=== SOURCE TEXT ===

So after Prof. Steve Field’s emollient smoothing of the jagged edges of Lansley’s health privatisation fetish, that’s now all done and dusted then? Almost certainly not. The Lansley bill is just the latest in a long line of attempts to wrest the NHS out of the public sector and place it firmly, like every other public service and public industry, within a competitive market. Thatcher started it by bringing in managers to instil business disciplines, introducing an internal market by splitting commissioning from provision of services, and by giving tax breaks and other preferential benefits to private health. Blair too this further with independent Foundation Trusts, independent sector treatment centres, and measures to enforce equal access for private care as for the NHS. Lansley tried to take it a quantitative step further, but has been checked – temporarily: ‘retirer pour mieux reculer’. So what will happen next?
Cameron has two objectives. One, the far more important one, is to damp down inflamed public opinion and prevent, in typical market jargon, the re-toxification of the Tory brand. He may just achieve that – for the moment – given the weight of orchestrated PR put behind it. The second is to keep the LibDems on side – a much easier task because, even if he made much smaller concessions, they would have been forced to grasp them enthusiastically and claim victory since they are in no position to jump ship.

===

> **PROBLEM DESCRIPTION**
According to the article on the Lansley bill and the NHS, which of Cameron's two objectives is described as a much easier task?

=== EXERCISE DATA ===

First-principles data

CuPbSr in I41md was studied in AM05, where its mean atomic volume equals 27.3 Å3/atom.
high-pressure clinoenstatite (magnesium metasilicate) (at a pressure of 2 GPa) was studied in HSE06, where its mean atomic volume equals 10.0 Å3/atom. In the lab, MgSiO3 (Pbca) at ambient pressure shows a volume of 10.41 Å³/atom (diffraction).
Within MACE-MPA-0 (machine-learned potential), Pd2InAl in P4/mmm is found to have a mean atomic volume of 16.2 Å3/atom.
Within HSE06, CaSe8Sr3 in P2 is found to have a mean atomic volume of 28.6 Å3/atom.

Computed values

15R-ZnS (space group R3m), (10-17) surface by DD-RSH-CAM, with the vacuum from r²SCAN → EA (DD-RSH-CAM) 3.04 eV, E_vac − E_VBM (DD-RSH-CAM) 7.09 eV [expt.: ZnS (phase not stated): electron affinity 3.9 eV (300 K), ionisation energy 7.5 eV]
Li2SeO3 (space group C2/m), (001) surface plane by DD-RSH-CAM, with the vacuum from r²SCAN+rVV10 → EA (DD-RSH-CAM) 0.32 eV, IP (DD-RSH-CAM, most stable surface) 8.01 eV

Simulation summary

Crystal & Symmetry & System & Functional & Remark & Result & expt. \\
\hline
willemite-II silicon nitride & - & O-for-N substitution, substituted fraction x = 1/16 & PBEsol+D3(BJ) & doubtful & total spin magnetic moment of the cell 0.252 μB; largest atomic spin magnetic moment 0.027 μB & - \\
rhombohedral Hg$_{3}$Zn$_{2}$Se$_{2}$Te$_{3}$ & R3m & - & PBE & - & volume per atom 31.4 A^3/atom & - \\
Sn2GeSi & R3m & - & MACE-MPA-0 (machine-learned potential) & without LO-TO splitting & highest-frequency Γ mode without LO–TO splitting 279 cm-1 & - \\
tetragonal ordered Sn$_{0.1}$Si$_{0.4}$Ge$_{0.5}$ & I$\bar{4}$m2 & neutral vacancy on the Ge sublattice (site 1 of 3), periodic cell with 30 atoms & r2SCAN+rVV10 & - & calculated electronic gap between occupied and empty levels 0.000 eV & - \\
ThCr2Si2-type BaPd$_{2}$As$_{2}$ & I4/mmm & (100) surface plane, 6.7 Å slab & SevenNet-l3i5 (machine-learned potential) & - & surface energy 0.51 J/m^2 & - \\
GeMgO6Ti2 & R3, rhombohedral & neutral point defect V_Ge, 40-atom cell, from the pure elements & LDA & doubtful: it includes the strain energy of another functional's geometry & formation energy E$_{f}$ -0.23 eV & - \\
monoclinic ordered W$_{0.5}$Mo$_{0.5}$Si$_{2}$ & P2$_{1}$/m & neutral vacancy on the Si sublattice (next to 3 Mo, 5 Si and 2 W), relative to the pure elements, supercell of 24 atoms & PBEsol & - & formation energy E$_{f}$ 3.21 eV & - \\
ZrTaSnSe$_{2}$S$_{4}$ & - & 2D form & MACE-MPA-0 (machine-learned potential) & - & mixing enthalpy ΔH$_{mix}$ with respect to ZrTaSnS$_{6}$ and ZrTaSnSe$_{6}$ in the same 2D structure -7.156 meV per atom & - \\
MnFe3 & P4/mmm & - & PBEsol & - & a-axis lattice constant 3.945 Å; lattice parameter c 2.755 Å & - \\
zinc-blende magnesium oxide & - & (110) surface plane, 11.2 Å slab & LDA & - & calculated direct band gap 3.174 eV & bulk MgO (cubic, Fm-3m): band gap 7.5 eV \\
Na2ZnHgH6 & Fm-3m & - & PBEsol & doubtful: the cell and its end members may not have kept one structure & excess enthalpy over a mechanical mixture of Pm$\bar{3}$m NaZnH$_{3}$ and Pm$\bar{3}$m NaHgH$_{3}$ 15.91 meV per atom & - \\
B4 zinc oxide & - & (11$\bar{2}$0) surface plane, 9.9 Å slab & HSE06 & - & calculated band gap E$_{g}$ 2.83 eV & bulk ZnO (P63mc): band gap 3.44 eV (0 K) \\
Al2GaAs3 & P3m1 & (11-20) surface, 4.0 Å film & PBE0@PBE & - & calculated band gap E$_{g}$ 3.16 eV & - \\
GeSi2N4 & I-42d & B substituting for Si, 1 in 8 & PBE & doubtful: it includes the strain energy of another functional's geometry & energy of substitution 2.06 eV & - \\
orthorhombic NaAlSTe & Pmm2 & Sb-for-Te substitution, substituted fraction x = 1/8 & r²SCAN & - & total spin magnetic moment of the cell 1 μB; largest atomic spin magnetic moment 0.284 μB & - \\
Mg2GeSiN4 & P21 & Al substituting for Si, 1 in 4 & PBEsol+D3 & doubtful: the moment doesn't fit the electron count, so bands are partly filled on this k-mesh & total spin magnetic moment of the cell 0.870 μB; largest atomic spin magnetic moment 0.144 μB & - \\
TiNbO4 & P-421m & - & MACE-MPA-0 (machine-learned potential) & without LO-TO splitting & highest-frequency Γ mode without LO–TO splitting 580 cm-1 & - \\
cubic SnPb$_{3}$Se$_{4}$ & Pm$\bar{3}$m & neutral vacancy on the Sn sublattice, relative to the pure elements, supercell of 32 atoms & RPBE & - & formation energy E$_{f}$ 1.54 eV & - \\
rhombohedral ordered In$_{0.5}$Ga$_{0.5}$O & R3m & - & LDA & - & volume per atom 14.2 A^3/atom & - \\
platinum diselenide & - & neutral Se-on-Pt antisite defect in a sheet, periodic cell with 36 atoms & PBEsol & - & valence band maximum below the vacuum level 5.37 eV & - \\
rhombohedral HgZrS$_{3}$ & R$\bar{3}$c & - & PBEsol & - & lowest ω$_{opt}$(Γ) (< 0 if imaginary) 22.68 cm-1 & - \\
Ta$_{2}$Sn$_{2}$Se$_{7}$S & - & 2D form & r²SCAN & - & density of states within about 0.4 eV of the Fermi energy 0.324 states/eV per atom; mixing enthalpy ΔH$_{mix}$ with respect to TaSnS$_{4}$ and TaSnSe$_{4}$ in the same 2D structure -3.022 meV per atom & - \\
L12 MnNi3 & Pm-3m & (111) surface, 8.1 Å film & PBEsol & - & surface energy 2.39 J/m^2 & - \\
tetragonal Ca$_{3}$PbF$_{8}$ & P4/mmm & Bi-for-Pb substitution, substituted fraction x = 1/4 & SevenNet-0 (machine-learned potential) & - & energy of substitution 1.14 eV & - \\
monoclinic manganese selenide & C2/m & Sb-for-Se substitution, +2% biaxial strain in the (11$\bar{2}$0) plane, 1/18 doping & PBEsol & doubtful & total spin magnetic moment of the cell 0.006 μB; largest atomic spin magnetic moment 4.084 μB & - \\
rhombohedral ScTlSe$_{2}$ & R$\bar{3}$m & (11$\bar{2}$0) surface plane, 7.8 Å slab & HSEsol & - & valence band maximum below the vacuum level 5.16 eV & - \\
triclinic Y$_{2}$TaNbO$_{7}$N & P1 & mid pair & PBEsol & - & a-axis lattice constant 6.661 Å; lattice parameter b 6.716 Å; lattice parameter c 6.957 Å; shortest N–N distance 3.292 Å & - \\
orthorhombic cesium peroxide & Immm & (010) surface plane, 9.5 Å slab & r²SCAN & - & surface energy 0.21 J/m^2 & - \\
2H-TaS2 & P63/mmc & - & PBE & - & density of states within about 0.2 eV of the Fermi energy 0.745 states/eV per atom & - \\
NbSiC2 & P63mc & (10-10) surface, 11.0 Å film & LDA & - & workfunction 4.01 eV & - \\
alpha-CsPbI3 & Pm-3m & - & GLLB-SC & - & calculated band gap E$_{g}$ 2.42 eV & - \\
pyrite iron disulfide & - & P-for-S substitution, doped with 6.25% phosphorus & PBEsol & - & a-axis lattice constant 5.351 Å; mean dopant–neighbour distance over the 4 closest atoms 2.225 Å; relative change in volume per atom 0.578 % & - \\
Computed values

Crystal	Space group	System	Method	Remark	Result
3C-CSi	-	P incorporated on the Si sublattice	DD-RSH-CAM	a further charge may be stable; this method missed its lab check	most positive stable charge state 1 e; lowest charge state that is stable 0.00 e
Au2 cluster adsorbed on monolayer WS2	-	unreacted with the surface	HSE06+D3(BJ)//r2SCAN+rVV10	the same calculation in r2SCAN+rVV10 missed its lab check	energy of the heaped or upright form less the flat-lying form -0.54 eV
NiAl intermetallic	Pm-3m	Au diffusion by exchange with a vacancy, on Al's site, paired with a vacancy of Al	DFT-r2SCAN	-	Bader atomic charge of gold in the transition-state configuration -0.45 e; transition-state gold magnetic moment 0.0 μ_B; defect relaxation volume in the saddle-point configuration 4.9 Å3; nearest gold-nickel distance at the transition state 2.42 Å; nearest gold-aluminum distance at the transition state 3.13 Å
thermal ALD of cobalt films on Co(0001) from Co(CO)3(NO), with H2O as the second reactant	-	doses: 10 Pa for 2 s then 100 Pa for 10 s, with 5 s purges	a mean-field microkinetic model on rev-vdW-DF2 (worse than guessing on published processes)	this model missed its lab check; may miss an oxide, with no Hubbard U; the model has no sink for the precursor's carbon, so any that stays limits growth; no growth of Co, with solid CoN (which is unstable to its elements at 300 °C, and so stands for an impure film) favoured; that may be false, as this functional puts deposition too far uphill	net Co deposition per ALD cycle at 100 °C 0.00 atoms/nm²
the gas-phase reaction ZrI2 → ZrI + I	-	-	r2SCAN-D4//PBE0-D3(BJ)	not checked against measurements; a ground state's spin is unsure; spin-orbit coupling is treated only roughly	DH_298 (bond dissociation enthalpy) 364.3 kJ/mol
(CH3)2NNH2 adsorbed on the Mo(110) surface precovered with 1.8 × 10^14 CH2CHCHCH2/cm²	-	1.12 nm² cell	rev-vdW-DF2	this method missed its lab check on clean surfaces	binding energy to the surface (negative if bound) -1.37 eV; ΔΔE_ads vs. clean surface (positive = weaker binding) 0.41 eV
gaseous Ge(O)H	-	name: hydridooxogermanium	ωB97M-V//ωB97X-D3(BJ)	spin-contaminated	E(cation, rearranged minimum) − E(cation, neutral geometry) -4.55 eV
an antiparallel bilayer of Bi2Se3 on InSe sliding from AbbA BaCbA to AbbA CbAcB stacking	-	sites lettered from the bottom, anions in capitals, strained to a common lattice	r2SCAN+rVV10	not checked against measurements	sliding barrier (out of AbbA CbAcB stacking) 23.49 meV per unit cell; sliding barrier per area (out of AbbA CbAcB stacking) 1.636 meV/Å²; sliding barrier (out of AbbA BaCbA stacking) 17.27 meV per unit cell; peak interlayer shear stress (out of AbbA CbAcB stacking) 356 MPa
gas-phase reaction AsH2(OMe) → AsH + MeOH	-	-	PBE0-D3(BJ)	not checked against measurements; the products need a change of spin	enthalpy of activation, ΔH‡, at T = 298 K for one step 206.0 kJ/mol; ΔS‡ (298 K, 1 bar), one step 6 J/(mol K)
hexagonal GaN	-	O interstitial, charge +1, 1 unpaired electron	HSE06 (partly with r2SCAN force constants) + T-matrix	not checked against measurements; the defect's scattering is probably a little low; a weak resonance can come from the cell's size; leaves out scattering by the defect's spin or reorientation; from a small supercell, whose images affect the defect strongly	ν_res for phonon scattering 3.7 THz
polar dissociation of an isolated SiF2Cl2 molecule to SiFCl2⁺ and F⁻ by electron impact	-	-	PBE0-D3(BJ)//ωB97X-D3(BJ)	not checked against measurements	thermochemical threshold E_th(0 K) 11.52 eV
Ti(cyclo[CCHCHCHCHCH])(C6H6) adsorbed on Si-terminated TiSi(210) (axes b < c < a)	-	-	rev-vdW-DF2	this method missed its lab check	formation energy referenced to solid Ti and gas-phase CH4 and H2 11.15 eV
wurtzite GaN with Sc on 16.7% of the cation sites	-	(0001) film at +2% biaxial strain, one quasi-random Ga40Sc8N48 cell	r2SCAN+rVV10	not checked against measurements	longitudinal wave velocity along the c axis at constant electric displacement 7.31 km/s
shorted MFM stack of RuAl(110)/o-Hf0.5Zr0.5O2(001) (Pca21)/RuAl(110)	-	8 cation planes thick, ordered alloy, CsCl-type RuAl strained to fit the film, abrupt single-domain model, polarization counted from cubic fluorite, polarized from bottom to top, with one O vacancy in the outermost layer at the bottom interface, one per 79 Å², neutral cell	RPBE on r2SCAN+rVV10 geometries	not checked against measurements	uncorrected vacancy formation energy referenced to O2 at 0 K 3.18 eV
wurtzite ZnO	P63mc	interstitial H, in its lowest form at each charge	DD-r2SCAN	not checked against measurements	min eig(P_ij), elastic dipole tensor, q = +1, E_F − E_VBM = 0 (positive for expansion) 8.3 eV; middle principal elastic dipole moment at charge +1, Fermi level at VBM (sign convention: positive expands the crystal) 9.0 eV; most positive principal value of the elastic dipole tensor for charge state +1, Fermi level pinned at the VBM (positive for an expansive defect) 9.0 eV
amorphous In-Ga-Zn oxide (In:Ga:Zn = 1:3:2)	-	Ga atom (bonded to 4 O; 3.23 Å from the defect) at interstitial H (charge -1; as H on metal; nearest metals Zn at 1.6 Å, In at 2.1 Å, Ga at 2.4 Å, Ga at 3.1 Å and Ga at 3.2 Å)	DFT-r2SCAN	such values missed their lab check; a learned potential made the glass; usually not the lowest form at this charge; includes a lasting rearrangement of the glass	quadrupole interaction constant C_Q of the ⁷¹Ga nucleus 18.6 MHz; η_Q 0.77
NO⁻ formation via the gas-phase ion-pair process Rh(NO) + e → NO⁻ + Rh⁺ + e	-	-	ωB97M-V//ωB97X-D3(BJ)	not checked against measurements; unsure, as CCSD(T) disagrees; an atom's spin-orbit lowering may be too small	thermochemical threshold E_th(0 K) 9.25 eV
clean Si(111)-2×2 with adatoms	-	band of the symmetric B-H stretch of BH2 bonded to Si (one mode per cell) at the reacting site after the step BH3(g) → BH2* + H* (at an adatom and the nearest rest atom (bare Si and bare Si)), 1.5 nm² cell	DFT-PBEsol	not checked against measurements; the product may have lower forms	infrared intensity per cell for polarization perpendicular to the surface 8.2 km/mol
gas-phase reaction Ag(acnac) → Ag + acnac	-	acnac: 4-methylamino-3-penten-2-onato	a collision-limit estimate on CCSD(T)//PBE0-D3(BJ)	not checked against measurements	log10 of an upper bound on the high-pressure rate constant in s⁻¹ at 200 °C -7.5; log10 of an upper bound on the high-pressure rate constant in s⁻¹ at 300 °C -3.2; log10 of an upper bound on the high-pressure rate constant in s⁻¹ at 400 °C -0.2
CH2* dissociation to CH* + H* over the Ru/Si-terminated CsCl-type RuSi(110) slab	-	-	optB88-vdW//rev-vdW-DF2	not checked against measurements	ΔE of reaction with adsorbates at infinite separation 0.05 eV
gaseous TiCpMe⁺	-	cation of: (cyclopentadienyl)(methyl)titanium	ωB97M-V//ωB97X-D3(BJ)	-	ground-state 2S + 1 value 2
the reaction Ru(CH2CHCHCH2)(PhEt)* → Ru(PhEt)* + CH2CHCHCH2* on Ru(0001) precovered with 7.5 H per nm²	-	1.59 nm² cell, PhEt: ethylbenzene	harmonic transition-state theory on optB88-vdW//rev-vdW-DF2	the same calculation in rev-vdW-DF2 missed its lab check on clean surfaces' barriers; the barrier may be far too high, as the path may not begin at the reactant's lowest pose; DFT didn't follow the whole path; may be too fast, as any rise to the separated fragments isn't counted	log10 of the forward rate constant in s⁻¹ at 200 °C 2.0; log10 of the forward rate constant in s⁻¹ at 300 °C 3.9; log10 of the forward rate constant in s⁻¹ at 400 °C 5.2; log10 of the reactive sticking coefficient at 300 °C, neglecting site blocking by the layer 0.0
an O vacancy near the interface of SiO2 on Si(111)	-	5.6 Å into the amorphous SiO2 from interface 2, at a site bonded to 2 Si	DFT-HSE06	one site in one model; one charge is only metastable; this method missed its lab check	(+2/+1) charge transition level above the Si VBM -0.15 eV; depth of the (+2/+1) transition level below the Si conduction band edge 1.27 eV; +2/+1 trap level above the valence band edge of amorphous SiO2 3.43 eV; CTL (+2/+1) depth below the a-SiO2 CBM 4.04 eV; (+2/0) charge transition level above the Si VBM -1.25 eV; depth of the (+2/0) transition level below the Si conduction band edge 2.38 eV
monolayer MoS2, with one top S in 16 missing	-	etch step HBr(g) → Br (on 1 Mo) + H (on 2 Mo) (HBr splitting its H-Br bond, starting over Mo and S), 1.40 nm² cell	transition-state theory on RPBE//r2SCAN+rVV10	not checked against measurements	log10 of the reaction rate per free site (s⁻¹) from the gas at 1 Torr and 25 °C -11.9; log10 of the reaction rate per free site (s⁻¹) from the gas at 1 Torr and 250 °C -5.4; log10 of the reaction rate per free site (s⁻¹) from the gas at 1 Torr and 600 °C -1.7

===

> **SOLUTION**
Keeping the LibDems on side.